South by Southwest Interactive may be bursting at the seams with serious Twitter users, but as far as I know, there’s only one guy here who made history on Twitter — and he came to Austin all the way from Abbottabad, Pakistan. He’s Sohaib Athar, who noticed a helicopter flying ner his home last May and accidentally ended up live-Tweeting the raid by U.S. Navy SEALs on Osama bin Laden’s compound. At a Saturday event, he was interviewed by Steve Myers of the Poynter Institute about his famous act of citizen journalism.
Athar, an IT consultant who tweets as @ReallyVirtual, told the audience that he had moved to Abbottabad from the much larger, terrorism-ridden Lahore in search of peace and quiet. A night owl, he was up working when he heard a copter. Abbottabad has no airport, so that startled him.
“You do not normally hear helicopters in the middle of the night,” he said. “I was working at 1am, in the zone and the helicopter was pretty disrupting.” He tweeted about it. And he kept tweeting when he heard an explosion, which, he later learned, was a U.S. copter crashing.
As Athar tried to figure out what was going on, he continued to tweet, discussing the situation with his Twitter friends. “Most of the people at night are awake and on Twitter chatting with each other,” he explained. “I knew somebody would be reading.”

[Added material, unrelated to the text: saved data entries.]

At the r2SCAN meta-GGA level, Al7P4Sb2As [P1] shows a harmonic mean of the directional hole effective masses of 0.401 m_e, a Hill-averaged shear modulus GH of 44.52 GPa, a Hill Young's modulus EH of 111.9 GPa, an energy of mixing ΔE_mix (reference states: Al7P4Sb3 and Al7P4As3, both in space group R3) of 5.828 meV atom⁻¹, a Poisson's ratio (Voigt–Reuss–Hill average) of 0.257 and a HV (empirical estimate) of 6.722 GPa.
According to DFT-LDA, Sn3PbSe4 [No. 6] has a harmonic mean of the directional hole effective masses of 0.116 m_e.
At the SCAN+rVV10 level, CsClF2 [No. 58] shows a harmonic mean of the directional hole effective masses of 4.503 m_e.
At the DFT (PBEsol) level, CsRbBr2F12 [R-3m] (remark: doubtful) shows a harmonic mean of the directional hole effective masses of 7.770 m_e.
According to DFT (PBEsol), RuFe5Ti3Si3 [No. 44] (remark: doubtful: the gap is so narrow that the bands may be inverted) has a harmonic mean of the directional hole effective masses of 0.330 m_e.
According to vdW-DF-C09, BiSrSe2F [No. 129] has a harmonic mean of the directional hole effective masses of 0.217 m_e.
According to DFT-LDA, VYO4 [No. 141] has a harmonic mean of the directional hole effective masses of 4.118 m_e.
According to r2SCAN+D3(BJ), a free-standing 2D crystal of ZrSe2 [No. 186] (1L) has a harmonic mean of the directional hole effective masses of 0.200 m_e.
According to rVV10, Sn3Cl8 [No. 14] has a harmonic mean of the directional hole effective masses of 1.476 m_e.
At the r2SCAN meta-GGA level, Cu2SiSSe2 [No. 36] shows a harmonic mean of the directional hole effective masses of 0.677 m_e.
At the DFT-LDA level, GaAl5Si6P6 [No. 8] shows a harmonic mean of the directional hole effective masses of 0.303 m_e.
According to BEEF-vdW, Al2Si2S5O [Cm] (remark: doubtful) has a harmonic mean of the directional hole effective masses of 0.647 m_e.
At the r2SCAN+rVV10 level, InSbGeTe4 [R3m] (remark: doubtful: the gap is so narrow that the bands may be inverted) shows a harmonic mean of the directional hole effective masses of 0.272 m_e.
At the DFT (PBEsol) level, Au3AgCs6I2 [No. 5] shows a harmonic mean of the directional hole effective masses of 1.952 m_e and an energy of mixing ΔE_mix (reference states: Cs3Au2I and Cs3Ag2I, both in space group C2/c) of 0.375 meV atom⁻¹.
According to r2SCAN+D3(BJ), Pd2ZrO6 [No. 162] has a harmonic mean of the directional hole effective masses of 1.421 m_e.
At the r2SCAN meta-GGA level, Sc4Ga2AlBN8 [P1] (remark: doubtful) shows a harmonic mean of the directional hole effective masses of 1.172 m_e.
According to DFT (PBEsol), Ag3LiCl4 [No. 121] has a harmonic mean of the directional hole effective masses of 1.165 m_e, a Hill-averaged shear modulus GH of 3.30 GPa, a Hill Young's modulus EH of 9.59 GPa, an elastic modulus C11 of 35.69 GPa and an elastic modulus C12 of 32.17 GPa.
According to TM, a free-standing 2D crystal of RhBiBr6 [No. 5] (1L) (remark: doubtful) has a harmonic mean of the directional hole effective masses of 4.935 m_e.
At the SCAN level, a sheet of 2H-MoSSe [P63mc] (1 layer) (remark: doubtful) shows a harmonic mean of the directional hole effective masses of 0.598 m_e.
At the DFT (PBEsol) level, CaMg3Ge8O20 [Pm] (remark: doubtful) shows a harmonic mean of the directional hole effective masses of 2.573 m_e.
According to PBEsol+D3(BJ), AlGaGe2Se2 [P2/m] has a harmonic mean of the directional hole effective masses of 0.171 m_e.
According to r2SCAN+D3(BJ), SrBaSI2 [No. 1] has a harmonic mean of the directional hole effective masses of 0.867 m_e and an energy of mixing ΔE_mix (reference states: Sr2SI2 and Ba2SI2, both in space group R-3m) of 6.849 meV atom⁻¹.
At the r2SCAN+rVV10 level, a sheet of Ta2Cr2O11 [R-3m] (2 layers) (remark: doubtful) shows a harmonic mean of the directional hole effective masses of 1.474 m_e.
At the DFT (PBEsol) level, Tl2YRbI6 [No. 146] shows a harmonic mean of the directional hole effective masses of 0.838 m_e, a Hill-averaged shear modulus GH of 2.44 GPa, a Hill Young's modulus EH of 6.86 GPa, an elastic modulus C11 of 17.28 GPa, an elastic modulus C12 of 14.13 GPa and an elastic modulus C13 of 9.88 GPa.
At the r2SCAN meta-GGA level, GaAuZr [No. 216] shows a harmonic mean of the directional hole effective masses of 0.557 m_e.
According to r2SCAN meta-GGA, In2GaN3 [No. 44] has a harmonic mean of the directional hole effective masses of 0.129 m_e.
According to r2SCAN+D3(BJ), Bi3InSSeTe4 [No. 8] (remark: doubtful) has a harmonic mean of the directional hole effective masses of 0.301 m_e.
At the DFT-LDA level, CsPb2F5 [I4/mmm] shows a harmonic mean of the directional hole effective masses of 0.790 m_e.
According to DFT (PBEsol), NbLiSe3 [No. 148] (remark: doubtful: the gap is so narrow that the bands may be inverted) has a harmonic mean of the directional hole effective masses of 0.289 m_e.
According to GLLB-SC, ReSeTe [P-1] has a harmonic mean of the directional hole effective masses of 0.574 m_e.
At the DFT-LDA level, HfS3 [No. 11] shows a harmonic mean of the directional hole effective masses of 0.636 m_e.
According to HSE06 hybrid DFT, Mg6TeSe5 [No. 12] (remark: doubtful) has a harmonic mean of the directional hole effective masses of 0.602 m_e.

“We tried to reverse-engineer the facts,” said Athar, who reported some false rumors but also got other points right, such as the fact that Pakistani helicopters were not involved.
“The first report on the traditional media that we heard was probably an hour or so later,” he remembers. The next morning, after the news of the U.S. raid and bin Laden’s death became public, he visited the neighborhood of the compound — about two kilometers from his home — to take photos and talk to residents.
Once the world figured out that Athar had tweeted the raid based on noise he heard while it was in progress, he became a celebrity — a fate he accepted with good humor, although he says that many of the professional journalists who told his story got basic facts wrong, forcing him to publish a FAQ.
Athar told SXSW attendees that he’d been approached about writing a book about his experiences, but declined the inquiries because the tale would really only require one chapter to tell. He also turned down offers of payment for interviews. Still, he’d do it all over again.